══ Selected extract
Rick Smead, a director in Navigant Consulting Inc.’s Energy Practice, co-authored the firm’s 2008 North American Natural Gas Supply Assessment, which was considered a breakthrough in recognizing the potential of unconventional natural gas supplies. However, many of the two-year-old supply assumptions already need to be updated because of remarkable advancements in technology, he said Wednesday.
Smead shared his insight into the tremendous changes in the U.S. gas supply picture as part of a panel discussion at the World Shale Gas Conference & Exhibition in Grapevine, TX.
“This is very much an industry in the middle of a lot of change,” Smead said to a standing room only crowd. “This industry has just been in a state of shock for a while. In 2008 gas was seen as a depleting resource…There were 54 receiving terminals proposed for LNG…Russians were building huge pipelines. All of the building was around the notion that gas was scarce. Now we know that’s not true. The world has an abundance of supply, for well over a century.
“There are a lot of debates about the perils of oversupply, market disconnect. We’re in a situation where the world faces long-term energy prices driven by carbon concerns while at the same time we have an abundance of the lowest-emitting carbon fuel. How do we solve that problem? We have to use it effectively.
“There’s been a huge change in two years,” said Smead. “We still have debates about how robust the resource base is, and trauma on the transportation link from Point A to Point B. The industry is still adjusting. The consuming markets that have made decisions in the past about [viewing gas as a] depleting resource are still working their way around to trust it…But we have to pull forth the resources to support it.”
Because U.S. gas supplies have grown so quickly, it’s difficult to determine how much potential there is, said Smead. But he said, somewhat tongue in cheek, “to keep things simple: there is really, really a lot.”
The United States is “very far along” in shale development, which may be translated into developing global shale resources. However, it’s still too early to determine how much of the shale underlying other parts of the world will be economic. Some estimates put global shale resources at 16,000 Tcf, said Smead. “But it’s important to note that this is gas in place. How much can you really get? The challenge is to know how much can be recovered.”
For instance, in the United States the shale gas reserves estimates continue to move upward. “What we have is a rapid movement of the boundary of what’s there versus what’s recoverable. Every technical advance is changing that faster than we can think about it. Every improvement in horizontal drilling, completing laterals in formations, every improvement in fracturing technology…Everything that causes the initial production rate to be higher in shale plays dramatically increases the percentage of total resource base that can be recovered.”
That means that on a global basis, “there could be more recoverable reserves. It keeps increasing,” said Smead.
“In the United States, how wrong we have been,” he said. The Energy Information Administration, he noted, has kept track of shale production for a long time. Just four years ago it reported that production was going up but predicted that supplies would flatten out. “This year they changed their outlook and said shale gas was very robust and would reach 16 Bcf/d by 2030, or 25% of current production…”
However, “we are presently producing 13 Bcf/d from the major shale plays, a four power exponential rate of growth,” said Smead. “Can we keep doing that? A lot of people think we can. Drilling went down a lot in 2008…It takes a lot to slow down independent producers…[like] a complete global meltdown…a freeze on capital. But it didn’t stop them. It caused the total rig count to drop from 1,600 to 600…but horizontal rigs are 40% above where they were in 2008. Development is continuing very rapidly.”
════
- [Exercise details]:
According to the article on shale gas supply, in which city and state was the World Shale Gas Conference & Exhibition held? Please answer in a few words.
══ Recorded data
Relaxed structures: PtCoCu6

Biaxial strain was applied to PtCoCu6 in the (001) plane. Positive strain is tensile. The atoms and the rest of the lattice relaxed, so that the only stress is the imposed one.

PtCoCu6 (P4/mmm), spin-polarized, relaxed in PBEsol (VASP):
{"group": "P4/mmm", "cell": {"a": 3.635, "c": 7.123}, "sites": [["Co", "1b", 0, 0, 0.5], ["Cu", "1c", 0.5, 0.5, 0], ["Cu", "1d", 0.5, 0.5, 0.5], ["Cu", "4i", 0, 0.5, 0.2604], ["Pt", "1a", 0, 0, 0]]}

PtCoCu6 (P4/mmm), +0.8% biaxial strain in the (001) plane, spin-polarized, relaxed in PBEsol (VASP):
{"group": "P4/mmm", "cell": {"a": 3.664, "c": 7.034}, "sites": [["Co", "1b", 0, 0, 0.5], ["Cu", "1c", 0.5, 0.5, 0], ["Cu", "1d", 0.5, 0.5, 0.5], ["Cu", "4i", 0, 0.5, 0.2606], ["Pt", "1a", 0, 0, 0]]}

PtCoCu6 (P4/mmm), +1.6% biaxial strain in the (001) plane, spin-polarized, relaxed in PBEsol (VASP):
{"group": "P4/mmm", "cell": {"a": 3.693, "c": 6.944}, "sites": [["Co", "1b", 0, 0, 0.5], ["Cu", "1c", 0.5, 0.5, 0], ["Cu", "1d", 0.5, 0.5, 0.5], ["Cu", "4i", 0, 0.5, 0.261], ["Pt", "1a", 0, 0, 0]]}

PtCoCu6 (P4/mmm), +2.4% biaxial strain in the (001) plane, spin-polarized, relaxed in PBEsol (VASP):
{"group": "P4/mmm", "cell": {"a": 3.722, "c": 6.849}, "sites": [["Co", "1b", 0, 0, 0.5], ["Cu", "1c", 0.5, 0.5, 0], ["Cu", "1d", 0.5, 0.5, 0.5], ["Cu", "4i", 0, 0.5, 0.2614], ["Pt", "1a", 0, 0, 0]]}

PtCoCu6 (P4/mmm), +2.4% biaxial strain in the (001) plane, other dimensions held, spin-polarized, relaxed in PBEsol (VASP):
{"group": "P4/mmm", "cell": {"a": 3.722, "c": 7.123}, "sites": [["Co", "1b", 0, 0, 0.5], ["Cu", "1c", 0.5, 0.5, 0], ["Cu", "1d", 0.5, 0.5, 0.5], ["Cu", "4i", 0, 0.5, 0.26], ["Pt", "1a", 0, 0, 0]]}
════
══ Recorded data
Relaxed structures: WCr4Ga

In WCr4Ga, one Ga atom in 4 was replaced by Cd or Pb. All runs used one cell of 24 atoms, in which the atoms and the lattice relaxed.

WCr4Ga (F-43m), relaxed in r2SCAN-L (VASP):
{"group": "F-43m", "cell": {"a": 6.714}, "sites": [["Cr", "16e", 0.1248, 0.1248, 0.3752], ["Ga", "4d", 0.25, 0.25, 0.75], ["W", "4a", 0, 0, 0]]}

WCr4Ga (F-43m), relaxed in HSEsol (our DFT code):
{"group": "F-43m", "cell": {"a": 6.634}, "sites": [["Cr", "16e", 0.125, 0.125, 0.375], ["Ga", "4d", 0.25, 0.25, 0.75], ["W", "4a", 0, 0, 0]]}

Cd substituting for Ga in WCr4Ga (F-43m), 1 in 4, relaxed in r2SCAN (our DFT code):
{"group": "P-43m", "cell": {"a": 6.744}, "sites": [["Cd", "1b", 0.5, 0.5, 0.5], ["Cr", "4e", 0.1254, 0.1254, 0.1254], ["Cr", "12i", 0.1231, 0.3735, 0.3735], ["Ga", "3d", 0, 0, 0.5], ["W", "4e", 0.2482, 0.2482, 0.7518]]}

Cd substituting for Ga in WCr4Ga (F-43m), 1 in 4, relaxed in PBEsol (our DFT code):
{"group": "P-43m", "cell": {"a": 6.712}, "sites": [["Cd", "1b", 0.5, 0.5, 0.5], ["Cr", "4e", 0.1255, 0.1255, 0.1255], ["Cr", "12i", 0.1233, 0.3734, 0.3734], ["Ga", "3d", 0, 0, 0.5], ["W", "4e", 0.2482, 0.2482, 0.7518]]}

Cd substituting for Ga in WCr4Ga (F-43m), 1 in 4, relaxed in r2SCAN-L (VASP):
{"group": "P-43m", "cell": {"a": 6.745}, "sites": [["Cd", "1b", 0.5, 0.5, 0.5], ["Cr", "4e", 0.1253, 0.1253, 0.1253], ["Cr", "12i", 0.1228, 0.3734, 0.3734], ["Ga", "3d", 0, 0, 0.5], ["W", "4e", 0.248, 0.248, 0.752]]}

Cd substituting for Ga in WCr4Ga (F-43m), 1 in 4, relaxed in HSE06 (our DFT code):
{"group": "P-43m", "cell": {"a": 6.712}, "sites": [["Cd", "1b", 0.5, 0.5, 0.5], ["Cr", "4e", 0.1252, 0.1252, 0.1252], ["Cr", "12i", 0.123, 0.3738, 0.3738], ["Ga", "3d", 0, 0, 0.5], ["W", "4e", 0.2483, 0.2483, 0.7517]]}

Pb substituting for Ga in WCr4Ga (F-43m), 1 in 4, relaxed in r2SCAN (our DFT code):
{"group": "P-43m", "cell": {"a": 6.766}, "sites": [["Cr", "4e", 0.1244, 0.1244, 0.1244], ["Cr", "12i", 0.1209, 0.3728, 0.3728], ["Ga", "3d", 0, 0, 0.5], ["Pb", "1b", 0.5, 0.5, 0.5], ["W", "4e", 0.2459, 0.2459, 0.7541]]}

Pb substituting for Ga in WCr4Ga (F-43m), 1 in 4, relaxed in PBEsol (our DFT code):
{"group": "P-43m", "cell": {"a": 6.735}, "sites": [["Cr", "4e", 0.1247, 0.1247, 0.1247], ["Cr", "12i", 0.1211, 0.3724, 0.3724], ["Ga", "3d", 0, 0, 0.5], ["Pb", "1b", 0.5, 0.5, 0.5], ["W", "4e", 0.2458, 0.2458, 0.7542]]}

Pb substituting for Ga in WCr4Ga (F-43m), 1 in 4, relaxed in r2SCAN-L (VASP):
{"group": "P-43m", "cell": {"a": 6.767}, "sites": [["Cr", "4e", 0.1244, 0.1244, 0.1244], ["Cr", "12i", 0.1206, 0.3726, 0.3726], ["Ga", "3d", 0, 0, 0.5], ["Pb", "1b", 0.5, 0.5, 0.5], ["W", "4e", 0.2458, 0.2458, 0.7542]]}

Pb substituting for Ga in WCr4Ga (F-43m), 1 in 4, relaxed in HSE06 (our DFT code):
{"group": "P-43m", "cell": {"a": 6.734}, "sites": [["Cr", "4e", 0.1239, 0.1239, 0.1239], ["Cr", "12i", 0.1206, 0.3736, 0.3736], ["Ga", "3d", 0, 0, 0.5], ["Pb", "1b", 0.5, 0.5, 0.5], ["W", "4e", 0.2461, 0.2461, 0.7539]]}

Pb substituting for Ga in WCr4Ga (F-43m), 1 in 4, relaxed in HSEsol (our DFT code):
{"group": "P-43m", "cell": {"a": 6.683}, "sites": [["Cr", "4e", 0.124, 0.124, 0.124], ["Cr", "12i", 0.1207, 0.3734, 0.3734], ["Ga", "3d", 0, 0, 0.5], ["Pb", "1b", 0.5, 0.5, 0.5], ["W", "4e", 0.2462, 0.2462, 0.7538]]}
════
══ Recorded data
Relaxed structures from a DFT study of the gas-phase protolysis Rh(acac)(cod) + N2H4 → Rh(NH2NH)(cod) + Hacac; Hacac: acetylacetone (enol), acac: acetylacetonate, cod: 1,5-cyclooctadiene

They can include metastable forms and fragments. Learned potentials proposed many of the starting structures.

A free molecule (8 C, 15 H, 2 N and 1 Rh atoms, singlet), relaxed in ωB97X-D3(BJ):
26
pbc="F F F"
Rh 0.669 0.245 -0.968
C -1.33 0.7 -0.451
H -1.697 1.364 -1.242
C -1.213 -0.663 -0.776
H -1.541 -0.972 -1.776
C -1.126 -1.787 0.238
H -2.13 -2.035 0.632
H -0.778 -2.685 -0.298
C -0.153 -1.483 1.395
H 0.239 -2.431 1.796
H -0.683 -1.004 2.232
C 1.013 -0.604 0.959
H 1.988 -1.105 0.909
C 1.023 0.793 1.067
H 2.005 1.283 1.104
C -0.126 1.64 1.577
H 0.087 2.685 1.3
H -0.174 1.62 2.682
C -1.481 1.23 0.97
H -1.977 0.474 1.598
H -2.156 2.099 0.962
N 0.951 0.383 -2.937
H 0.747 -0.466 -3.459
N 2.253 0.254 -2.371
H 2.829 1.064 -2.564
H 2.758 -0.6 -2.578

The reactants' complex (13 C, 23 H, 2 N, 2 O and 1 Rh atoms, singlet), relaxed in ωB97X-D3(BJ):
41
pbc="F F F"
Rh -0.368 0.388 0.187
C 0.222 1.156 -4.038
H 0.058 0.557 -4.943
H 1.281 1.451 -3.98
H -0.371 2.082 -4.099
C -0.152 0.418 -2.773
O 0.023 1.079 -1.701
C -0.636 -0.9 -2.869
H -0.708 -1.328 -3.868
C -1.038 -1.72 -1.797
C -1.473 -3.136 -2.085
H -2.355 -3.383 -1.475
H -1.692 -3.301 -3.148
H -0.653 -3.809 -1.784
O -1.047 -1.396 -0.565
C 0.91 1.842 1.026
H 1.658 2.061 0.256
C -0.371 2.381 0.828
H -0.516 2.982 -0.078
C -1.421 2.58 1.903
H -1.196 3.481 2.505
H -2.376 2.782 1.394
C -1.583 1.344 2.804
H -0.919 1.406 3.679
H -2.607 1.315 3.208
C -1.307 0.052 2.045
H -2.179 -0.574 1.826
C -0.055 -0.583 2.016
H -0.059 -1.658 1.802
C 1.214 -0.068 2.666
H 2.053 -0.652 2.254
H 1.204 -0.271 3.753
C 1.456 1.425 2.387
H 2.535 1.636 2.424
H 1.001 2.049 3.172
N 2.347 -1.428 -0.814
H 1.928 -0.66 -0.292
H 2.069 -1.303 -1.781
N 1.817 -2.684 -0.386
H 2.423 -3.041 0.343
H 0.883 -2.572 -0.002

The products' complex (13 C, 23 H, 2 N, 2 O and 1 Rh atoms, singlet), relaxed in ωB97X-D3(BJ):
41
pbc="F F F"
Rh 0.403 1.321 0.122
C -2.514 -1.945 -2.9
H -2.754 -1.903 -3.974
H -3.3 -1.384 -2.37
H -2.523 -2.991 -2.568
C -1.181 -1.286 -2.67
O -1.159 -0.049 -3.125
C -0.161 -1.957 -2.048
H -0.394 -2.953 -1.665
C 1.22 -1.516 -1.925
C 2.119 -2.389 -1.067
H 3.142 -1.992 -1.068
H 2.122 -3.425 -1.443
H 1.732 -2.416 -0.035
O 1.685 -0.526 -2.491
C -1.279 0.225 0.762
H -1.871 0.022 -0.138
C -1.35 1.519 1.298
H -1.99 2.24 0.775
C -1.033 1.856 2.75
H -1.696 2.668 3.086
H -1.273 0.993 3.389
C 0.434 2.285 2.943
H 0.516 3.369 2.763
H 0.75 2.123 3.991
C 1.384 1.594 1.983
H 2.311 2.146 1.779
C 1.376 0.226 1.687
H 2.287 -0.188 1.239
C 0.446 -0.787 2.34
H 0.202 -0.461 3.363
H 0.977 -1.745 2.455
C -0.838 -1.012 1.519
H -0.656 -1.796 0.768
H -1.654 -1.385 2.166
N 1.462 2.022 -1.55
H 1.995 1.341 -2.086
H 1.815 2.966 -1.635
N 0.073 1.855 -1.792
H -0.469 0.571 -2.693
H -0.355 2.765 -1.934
════
- [Answer]:
Grapevine, TX